Developers must deal with the additional complexity of creating a distributed system. Developers must implement an inter-process communication mechanism. Implementing use cases that span multiple services without using distributed transactions is difficult. IDEs and other development tools are focused on building monolithic applications and don’t provide explicit support for developing distributed applications. Writing automated tests that involve multiple services is challenging. These are all issues that you don’t have to deal with in a monolithic architecture.

InfoQ: What advice can you give to organizations who want to implement microservices?

Hoogendoorn: Organizations who consider moving to microservices should do this for the right reasons, and not just because it is the biggest hype of the moment. Arguments could for instance include that the current systems are un-maintainable, new technology or platforms need to be incorporated in the systems landscape, or the time-to-market of new features needs to be shortened dramatically. But when you move towards a microservices architecture, please be aware that there is a lot of aspects to take into account. It requires changes to the way you design, build and test software, to the way you set up your deployment pipelines, authorization and authentication, the way teams operate and collaborate – do they build features, or do they own components? – and it even changes the way you interact with your internal and external stakeholders. But most of all, you have to realize that you are moving towards building distributed systems, and that doesn’t make it easier. Sometimes, an alternative is to break down the monoliths using the same design techniques as you would use in microservices, but use them to restructure and modularize you code within the monolith.

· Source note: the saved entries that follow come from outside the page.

1. ThSe3 in bilayer form: ML-r2SCAN+rVV10 (remark: this method failed a lab check) W_sep 0.277 J m-2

Machine-learning estimates for known or invented materials

* CoZn2 (space group C2/m): ML-r2SCAN lowest plasma frequency ω_p 3.31 eV
* TbY₁₂TeP₃O₉ (space group P-6m2): ML-r2SCAN lowest plasma frequency ω_p 0.95 eV
* AgNb₂Te₄Se₂ (space group P3m1): ML-r²SCAN+rVV10 lowest plasma frequency ω_p 0.87 eV
* PtAg₅ (space group P-3m1): ML-r2SCAN lowest plasma frequency ω_p 6.56 eV
* WAl₃ (space group I4/mmm): ML-r2SCAN lowest plasma frequency ω_p 2.18 eV
* CuSb₂ (space group C2/m): ML-r²SCAN+rVV10 lowest plasma frequency ω_p 4.95 eV
* Hf₂Ta₄C₃P₃ (space group C2/c): ML-r2SCAN lowest plasma frequency ω_p 3.24 eV
* NiAgO2 (space group Cmmm): ML-r2SCAN lowest plasma frequency ω_p 2.49 eV
* MnAg₃ (space group Imm2): ML-r2SCAN lowest plasma frequency ω_p 5.29 eV
* Sc₂RhIrIn₄ (space group Amm2): ML-r2SCAN lowest plasma frequency ω_p 3.65 eV
* La₆FeAs₂ (space group P-62m): ML-r²SCAN+rVV10 lowest plasma frequency ω_p 1.66 eV
* Ba₂IrCl₃Sn₄ (space group P-4m2): ML-r2SCAN lowest plasma frequency ω_p 0.67 eV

Estimates from a network trained on simulations

ML-r2SCAN shifted to the HSE06 gap gives TiH12C13O8 [P2_1/c, no. 14] a birefringence Δn at long wavelengths of 0.31.
ML-r2SCAN shifted to the HSE06 gap predicts that Si5O(AsO4)6 [P2_1/c, no. 14] has a birefringence Δn at long wavelengths of 0.0145.
ML-r2SCAN+rVV10 shifted to the HSE06 gap predicts that Cs2HgI2F2 [I4/mmm] has a birefringence Δn at long wavelengths of 0.257.
ML-r2SCAN+rVV10 shifted to the HSE06 gap predicts that C28H22Cl4Sb2Pt [P-1, no. 2] has a birefringence Δn at long wavelengths of 0.202.
ML-r2SCAN+rVV10 shifted to the HSE06 gap predicts that SrMgZnPbSe4 [P2/m, no. 10] has a birefringence Δn at long wavelengths of 0.079.
ML-r2SCAN shifted to the HSE06 gap gives Cu2GeSe2Te [Cmc21] a birefringence Δn at long wavelengths of 0.32.
ML-r2SCAN+rVV10 shifted to the HSE06 gap predicts that K2SnSbF [P2_1/m, no. 11] has a birefringence Δn at long wavelengths of 0.95.
ML-r2SCAN+U shifted to the HSE06 gap predicts that CoGeAlO6 [P4_2nm, no. 102] has a birefringence Δn at long wavelengths of 0.115.
ML-r2SCAN shifted to the HSE06 gap gives Sr9Y2Nb2Ru2O22 [P1, no. 1] a birefringence Δn at long wavelengths of 0.037.
ML-r2SCAN shifted to the HSE06 gap predicts that CaSeO3 [R3c] has a birefringence Δn at long wavelengths of 0.116.
ML-r2SCAN shifted to the HSE06 gap + SOC gives Y3NbO7 [C222_1, no. 20] a birefringence Δn at long wavelengths of 0.060.
ML-r2SCAN shifted to the HSE06 gap gives MgCuCeSe3 [Cmcm, no. 63] a birefringence Δn at long wavelengths of 0.080.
Output of a DFT surrogate for materials that may not exist.

We ran ML-r²SCAN on Sc2Co3Ga5 in Cmc21 and found that its plasma frequency is 2.4 eV.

- triclinic La3YAl8O18 in P-1, #2, yttrium-site manganese: ML-DD-RSH-CAM (remark: further charges may be stable) trap level E_t − E_v (0/+) 1.66 eV
- tetragonal AgZn2GaO4 in I-42m, #121, zinc-site chromium: ML-HSE06 hybrid DFT (remark: further charges may be stable) trap level E_t − E_v (0/+) 1.31 eV
- La12NbSb3O28 in C2/m, Sb on La's site: ML-r²SCAN with HSE06 band edges (remark: further charges may be stable) trap level E_t − E_v (0/+) 1.94 eV
- monoclinic NdSmHfO5 in P2/m, #10, neodymium-site calcium: ML-HSE06 hybrid DFT (remark: further charges may be stable; 4f levels left out) trap level E_t − E_v (0/+) 0.55 eV
- cubic ordered Mg0.75Zn0.25S in P-43m, #215, sulfur on the zinc site: ML-r²SCAN+rVV10 with HSE06 band edges (remark: further charges may be stable) trap level E_t − E_v (0/+) 1.01 eV
- cubic NaMgAs in F-43m, #216, arsenic self-interstitial: ML-r²SCAN with HSE06 band edges (remark: further charges may be stable) trap level E_t − E_v (0/+) 0.87 eV
- CuAlCl4 in P-42c, interstitial H: ML-r²SCAN with HSE06 band edges (remark: further charges may be stable) trap level E_t − E_v (0/+) 1.35 eV
- K2HgSiO4 in I-4, Bi on Si's site: ML-r²SCAN with HSE06 band edges (remark: further charges may be stable) trap level E_t − E_v (0/+) 2.32 eV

K₄HgAs₂ (space group R3̄m), Hg-on-As antisite (Hg_As), growth conditions giving the lowest defect formation energy by ML-r2SCAN+rVV10 with HSE06 band edges (remark: further charges may be stable) => defect formation energy with E_F halfway between the VBM and CBM 0.86 eV
SrLa₂Al₂TiO₉ (space group P3c1), Ag interstitial (Agᵢ) by an ML model of the study of a defect (r2SCAN, against HSE06's band edges) (remark: further charges may be stable) => mid-gap defect formation energy in the most favourable chemical-potential limit 7.00 eV
thoreaulite (SnTa₂O₆), substitutional Ti impurity at the Ta site (Ti_Ta), growth conditions giving the lowest defect formation energy by ML-r2SCAN with HSE06 band edges (remark: further charges may be stable) => defect formation energy with E_F halfway between the VBM and CBM 0.07 eV
AgVO₃·H₂O (space group Pnma), substitutional Ga impurity at the vanadium site (Ga_V), growth conditions giving the lowest defect formation energy by ML-r2SCAN+rVV10 with HSE06 band edges (remark: further charges may be stable) => defect formation energy with E_F halfway between the VBM and CBM 2.49 eV
AgIn₃As₂Te₂ (space group P4̄m2), H interstitial (Hᵢ) by an ML model of the study of a defect (r2SCAN+rVV10, against HSE06's band edges) (remark: further charges may be stable) => mid-gap defect formation energy in the most favourable chemical-potential limit 1.41 eV
nordenskiöldine (CaSn(BO₃)₂), substitutional F impurity at the O site (F_O), growth conditions giving the lowest defect formation energy by ML-r2SCAN with HSE06 band edges (remark: further charges may be stable) => defect formation energy with E_F halfway between the VBM and CBM 0.87 eV
La4Si2O7S3 (space group P21/c), Si vacancy, in the growth that favours it most by ML-r2SCAN with HSE06 band edges (remark: further charges may be stable) => defect formation energy with E_F halfway between the VBM and CBM 2.55 eV
TiO₂ (space group P3₁21), Li interstitial (Liᵢ), growth conditions giving the lowest defect formation energy by ML-r2SCAN with HSE06 band edges (remark: further charges may be stable) => defect formation energy with E_F halfway between the VBM and CBM -1.13 eV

Alagarasan suggest to partner with executives and senior leaders to enable the culture change that’s needed to implement microservices:

The goal of microservices is to solve the three most common problems i.e. improve customer experience, highly agile to the new requirements and drive down cost by delivering the business functions as fine grained services. This is not a silver bullet and requires a disciplined platform, where delivering the services in an agile fashion with high quality is possible. (...) This is the first baby step before we can even talk about containerization, cloud adoption etc. (...) Most of the items will drive cultural changes within the organization and cannot be done just by yourself, ensure partnership with your executive and senior leaders.